Case Study 2

Benchmark models on the Incomplete PolyMNIST dataset

In this case study, we demonstrate how MultiVae can be used to perform a benchmark of models on a complex scenario.

We evaluate 6 models on the Incomplete PolyMNIST dataset with three levels of missing data:

η = 1 : no missing data
η = 0.8 : 20% of missing data
η = 0.5 : 50% of missing data

To reproduce this case study, all you need is to have MultiVae installed and the scripts in this folder.

Note on the structure of the code: in global_config.py, we define all the shared parameters, architectures and datasets that we use as well as the evaluation pipeline using MultiVae metrics modules.

Reproduce the benchmark

First, set the paths in global_config.py:

# Set your paths
DATA_PATH = '/home/{your_path}/data'
SAVE_PATH = '/home/{your_path}/experiments/benchmark_on_partial_mmnist'

If you use MultiVae to download the PolyMNIST dataset, then you don’t have to change the CLASSIFIER_PATH/ FID_PATH: the classifiers and fid model are downloaded along the dataset and the path are correctly set.

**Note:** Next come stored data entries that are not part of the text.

Answer: relative electronic energy of the pre-reactive complex (separated reactants set to zero) -18.1 kJ/mol, ΔE_elec of TS1 (Si–O formation, H transfer) vs. separated reactants 25.3 kJ/mol, electronic energy change on forming the intermediate adduct from the isolated reactants -1.0 kJ/mol, electronic energy of the second transition state relative to the separated reactants (Si-O forms, Si-C breaks and H transfer) 112.4 kJ/mol and electronic energy ΔE of the product complex referenced to the free reactants -83.7 kJ/mol

Task: estimate the ωB97M-V/SMD//B3LYP-D4 result for the wet-etch step in which aqueous HF2⁻ and NH4⁺ together break the Si-O bond of the SiO2 model Si(OH)F2-OSi(OH)3 (3 further explicit waters, etchant at 1 mol/L, its parts already together, associative path) (remark: this method missed its lab check).
Answer: relative electronic energy of the pre-reactive complex (separated reactants set to zero) -65.4 kJ/mol, Eel(TS1, Si-F formation) − Eel(separated reactants) -56.9 kJ/mol, ΔE_elec of the first intermediate (adduct) vs. separated reactants -88.3 kJ/mol, electronic energy of the second transition state relative to the separated reactants (Si-F forms and H transfer) -59.1 kJ/mol, ΔEel(separated reactants → adduct IM2) -73.9 kJ/mol and electronic energy of the hydrogen-transfer transition state (TS3) referenced to the infinitely separated reactants -81.9 kJ/mol

Task: estimate the ωB97M-V/SMD//B3LYP-D4 result for Si–C scission (cluster: Si(OSiH3)2(OH)-CH3, model for: low-k OSG, etchant: HF, solvent: water) (3 further explicit waters, etchant at 1 mol/L, associative path) (remark: this method missed its lab check).
Answer: relative electronic energy of the pre-reactive complex (separated reactants set to zero) -34.6 kJ/mol, TS1 electronic energy relative to infinitely separated reactants (Si-F bond forming, 2 H transfers) 5.9 kJ/mol, electronic energy change on forming the intermediate adduct from the isolated reactants -6.9 kJ/mol, electronic energy ΔEel of the second TS (H transfer with rupture of the Si–C bond) referenced to the infinitely separated reactants 104.5 kJ/mol and electronic energy ΔE of the product complex referenced to the free reactants -137.0 kJ/mol

Q: What does ωB97M-V/SMD//B3LYP-D4 give for Si-H bond cleavage in Si(GeH3)3-H (a cluster model of SiGe) by F⁻ in aqueous solution (3 further explicit waters, etchant at 1 mol/L, associative path) (remark: this method missed its lab check)?
A: The relative electronic energy of the pre-reactive complex (separated reactants set to zero) is -25.1 kJ/mol, the Eel(TS1, Si-F formation) − Eel(separated reactants) is 8.3 kJ/mol, the electronic energy change on forming the intermediate adduct from the isolated reactants is -11.4 kJ/mol, the electronic energy of TS2 (Si–H bond cleavage and H transfer) relative to separated reactants is 72.3 kJ/mol and the electronic energy ΔE of the product complex referenced to the free reactants is -48.9 kJ/mol.

Q: What does ωB97M-V/SMD//B3LYP-D4 give for the aqueous cleavage of the Si-N bond of Si(NH2)2F-NHSiH3 (a cluster model of silicon nitride) by water (4 further explicit waters, in pure water, associative path) (remark: this method missed its lab check)?
A: The relative electronic energy of the pre-reactive complex (separated reactants set to zero) is -39.8 kJ/mol, the Eel(TS1, Si-O formation) − Eel(separated reactants) is -16.6 kJ/mol, the ΔE_elec of the first intermediate (adduct) vs. separated reactants is -40.2 kJ/mol, the electronic energy of the second transition state (hydrogen transfer) with respect to the isolated reactants is -6.4 kJ/mol, the ΔEel(separated reactants → adduct IM2) is -10.0 kJ/mol and the relative electronic energy of TS3 (transfer of 2 H, separated reactants = 0) is -7.2 kJ/mol.

Task: estimate the ωB97M-V/SMD//B3LYP-D4 result for the splitting of the Si–O linkage of Si(NHSiH3)2(OH)-OSiH3 (a molecular model of silicon oxynitride) by a molecule of H3PO4 in aqueous media (3 further explicit waters, etchant at 1 mol/L, associative path) (remark: this method missed its lab check).
Answer: relative electronic energy of the pre-reactive complex (separated reactants set to zero) -49.8 kJ/mol, Eel(TS1, Si-O formation) − Eel(separated reactants) -38.4 kJ/mol, ΔE_elec of the first intermediate (adduct) vs. separated reactants -73.8 kJ/mol, electronic energy of the second transition state (hydrogen transfer) with respect to the isolated reactants -41.5 kJ/mol, ΔEel(separated reactants → adduct IM2) -80.2 kJ/mol and electronic energy at the third saddle point (forming Si···O bond) with the separated reactants taken as zero -50.7 kJ/mol

Task: estimate the ωB97M-V/SMD//B3LYP-D4 result for the aqueous cleavage of the Si-N bond of Si(OH)3-NHSi(OH)3 (a cluster model of silicon nitride) by water (helped by H3PO4) (3 further explicit waters, etchant at 1 mol/L, associative path) (remark: this method missed its lab check).
Answer: relative electronic energy of the pre-reactive complex (separated reactants set to zero) -58.3 kJ/mol, Eel(TS1, Si-O formation) − Eel(separated reactants) -40.3 kJ/mol, electronic energy change on forming the intermediate adduct from the isolated reactants -58.6 kJ/mol and electronic energy ΔE of the product complex referenced to the free reactants -119.5 kJ/mol

Q: What does ωB97M-V/SMD//B3LYP-D4 give for B–O cleavage of [B(OH)F2-OSiH3]⁻(aq) by OH⁻(aq) (borosilicate glass cluster model) (3 further explicit waters, etchant at 1 mol/L, dissociative path) (remark: this method missed its lab check; continuum solvation is poor at so high a charge)?
A: The relative electronic energy of the pre-reactive complex (separated reactants set to zero) is -37.4 kJ/mol, the electronic energy of the first transition state relative to the separated reactants (B-O breaks) is 25.4 kJ/mol, the electronic energy of the intermediate relative to the separated reactants (with the bond broken and nothing in its place) is 9.8 kJ/mol, the electronic energy of the second transition state relative to the separated reactants (B-O forms and H transfer) is 23.5 kJ/mol and the electronic energy ΔE of the product complex referenced to the free reactants is -65.5 kJ/mol.

Q: What does ωB97M-V/SMD//B3LYP-D4 give for the wet-etch step in which HBr in water breaks the Al-N bond of the AlN cluster model Al(OH)2(H2O)-NHAl(OH)2(H2O) (3 further explicit waters, etchant at 1 mol/L, its parts already together, direct path with no adduct) (remark: this method missed its lab check; includes the metal's uptake of water; the metal may hold too few waters; forms with a further bridge, which can be much lower, were left out)?
A: The relative electronic energy of the pre-reactive complex (separated reactants set to zero) is -117.6 kJ/mol, the electronic energy of the transition state relative to the separated reactants (Al-Br forms and Al-N breaks) is -33.6 kJ/mol and the electronic energy ΔE of the product complex referenced to the free reactants is -125.5 kJ/mol.

Q: What does ωB97M-V/SMD//B3LYP-D4 give for the aqueous MoO2(OH)-OMoO2OH + HF2⁻ reaction (Mo–O cleavage, MoO3 cluster model) (3 further explicit waters, etchant at 1 mol/L, a path on which the metal first binds the new group) (remark: this method missed its lab check; includes the metal's uptake of water; the metal may hold too few waters; forms with a further bridge, which can be much lower, were left out)?
A: The relative electronic energy of the pre-reactive complex (separated reactants set to zero) is -76.9 kJ/mol, the ΔE_elec of TS1 (Mo–F formation, H transfer) vs. separated reactants is -74.8 kJ/mol, the electronic energy of the first intermediate (bond intact, new non-water ligand on the metal) relative to the separated reactants is -101.6 kJ/mol, the electronic energy of the second transition state relative to the separated reactants (Mo-F forms and H transfer) is -96.6 kJ/mol, the electronic energy of IM2 (uncleaved, with a new non-water group attached to the metal) relative to the sum of the isolated reactant energies is -127.9 kJ/mol and the electronic energy change from the separated reactants to transition state 3 (Mo-O bond dissociation) is -90.2 kJ/mol.

Q: What does ωB97M-V/SMD//B3LYP-D4 give for the aqueous SiF3-GeH3 + HF2⁻ reaction (Si–Ge cleavage, SiGe cluster model) (3 further explicit waters, etchant at 1 mol/L, associative path) (remark: this method missed its lab check)?
A: The relative electronic energy of the pre-reactive complex (separated reactants set to zero) is -30.7 kJ/mol, the Eel(TS1, Si-F formation) − Eel(separated reactants) is -31.9 kJ/mol, the ΔE_elec of the first intermediate (adduct) vs. separated reactants is -78.0 kJ/mol, the electronic energy of the second transition state relative to the separated reactants (Si-F forms and H transfer) is -61.9 kJ/mol, the ΔEel(separated reactants → adduct IM2) is -86.5 kJ/mol and the electronic energy change from the separated reactants to transition state 3 (Si-Ge bond dissociation) is -43.7 kJ/mol.

Task: estimate the ωB97M-V/SMD//B3LYP-D4 result for the aqueous cleavage of the Si-N bond of Si(NH2)2F-NHSiH3 (a cluster model of silicon nitride) by H3PO4 (no further explicit waters, etchant at 1 mol/L, associative path) (remark: this method missed its lab check).
Answer: relative electronic energy of the pre-reactive complex (separated reactants set to zero) -67.2 kJ/mol, Eel(TS1, Si-O formation) − Eel(separated reactants) -60.2 kJ/mol, ΔE_elec of the first intermediate (adduct) vs. separated reactants -119.7 kJ/mol, electronic energy of the second transition state (hydrogen transfer) with respect to the isolated reactants -94.8 kJ/mol, ΔEel(separated reactants → adduct IM2) -126.5 kJ/mol and electronic energy change from the separated reactants to transition state 3 (Si-N bond dissociation) -78.1 kJ/mol

Task: estimate the ωB97M-V/SMD//B3LYP-D4 result for the aqueous cleavage of the Ga-As bond of GaCl2(H2O)-AsH2 (a cluster model of GaAs) by HF (3 further explicit waters, etchant at 1 mol/L, a path on which the metal first binds the new group) (remark: this method missed its lab check; includes the metal's uptake of water; the metal may hold too few waters).
Answer: relative electronic energy of the pre-reactive complex (separated reactants set to zero) -46.0 kJ/mol, ΔE_elec of TS1 (Ga–F formation, H transfer) vs. separated reactants -21.7 kJ/mol, electronic energy of the first intermediate (bond intact, new non-water ligand on the metal) relative to the separated reactants -56.4 kJ/mol, electronic energy of the second transition state (hydrogen transfer) with respect to the isolated reactants -0.3 kJ/mol, electronic energy of IM2 (uncleaved, with a new non-water group attached to the metal) relative to the sum of the isolated reactant energies -38.2 kJ/mol and electronic energy change from the separated reactants to transition state 3 (Ga-As bond dissociation) -37.4 kJ/mol

Task: estimate the ωB97M-V/SMD//B3LYP-D4 result for the aqueous cleavage of the Si-H bond of Si(SiH3)F2-H (a cluster model of silicon) by OH⁻ (3 further explicit waters, etchant at 1 mol/L, associative path) (remark: this method missed its lab check).
Answer: relative electronic energy of the pre-reactive complex (separated reactants set to zero) -23.0 kJ/mol, electronic energy change on forming the intermediate adduct from the isolated reactants -132.3 kJ/mol, electronic energy of the second transition state relative to the separated reactants (Si-H breaks and 3 H transfers) -38.6 kJ/mol and electronic energy ΔE of the product complex referenced to the free reactants -198.2 kJ/mol

Task: estimate the ωB97M-V/SMD//B3LYP-D4 result for aqueous Si-N scission with the HF/H3O⁺ pair as the etchant (Si(CH3)(NH2)2-NHSiH3 cluster for SiCN) (3 further explicit waters, etchant at 1 mol/L, its parts already together, associative path) (remark: this method missed its lab check).
Answer: relative electronic energy of the pre-reactive complex (separated reactants set to zero) -112.0 kJ/mol, Eel(TS1, Si-F formation) − Eel(separated reactants) -113.8 kJ/mol, ΔE_elec of the first intermediate (adduct) vs. separated reactants -185.9 kJ/mol, TS2 electronic energy (2 × H transfer, vs. free reactants) -133.8 kJ/mol, ΔEel(separated reactants → adduct IM2) -138.3 kJ/mol and electronic energy of the hydrogen-transfer transition state (TS3) referenced to the infinitely separated reactants -132.1 kJ/mol

Q: What does ωB97M-V/SMD//B3LYP-D4 give for the aqueous cleavage of the Si-O bond of Si(OH)3-OH by NH2OH (by its O) (3 further explicit waters, etchant at 1 mol/L, associative path) (remark: this method missed its lab check)?
A: The relative electronic energy of the pre-reactive complex (separated reactants set to zero) is -44.2 kJ/mol, the Eel(TS1, Si-O formation) − Eel(separated reactants) is -16.2 kJ/mol, the ΔE_elec of the first intermediate (adduct) vs. separated reactants is -29.1 kJ/mol, the electronic energy of the second transition state (hydrogen transfer) with respect to the isolated reactants is 14.3 kJ/mol, the ΔEel(separated reactants → adduct IM2) is 1.2 kJ/mol and the electronic energy change from the separated reactants to transition state 3 (Si-O bond dissociation) is 5.8 kJ/mol.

To launch an experiment run a command like the one below:

python {insert_model_name}.py --keep-incomplete --seed {insert_seed} --missing_ratio {insert missing ratio}

Replace the brackets with the arguments of your choice. Here are the options:

For the model_name : jmvae, jnf,mvae,mmvae,mvtcae,mopoe,mvae
--keep_incomplete: use this argument to keep all the data even samples with missing modalities
--missing_ratio : either 0, 0.2 or 0.5
--seed : the seed for the experiment.

Example:

python mvtcae.py --keep-incomplete --seed 0 --missing_ratio 0.2

trains the MVTCAE model on a partial dataset with 20% of missing data but keeping incomplete samples in the mix.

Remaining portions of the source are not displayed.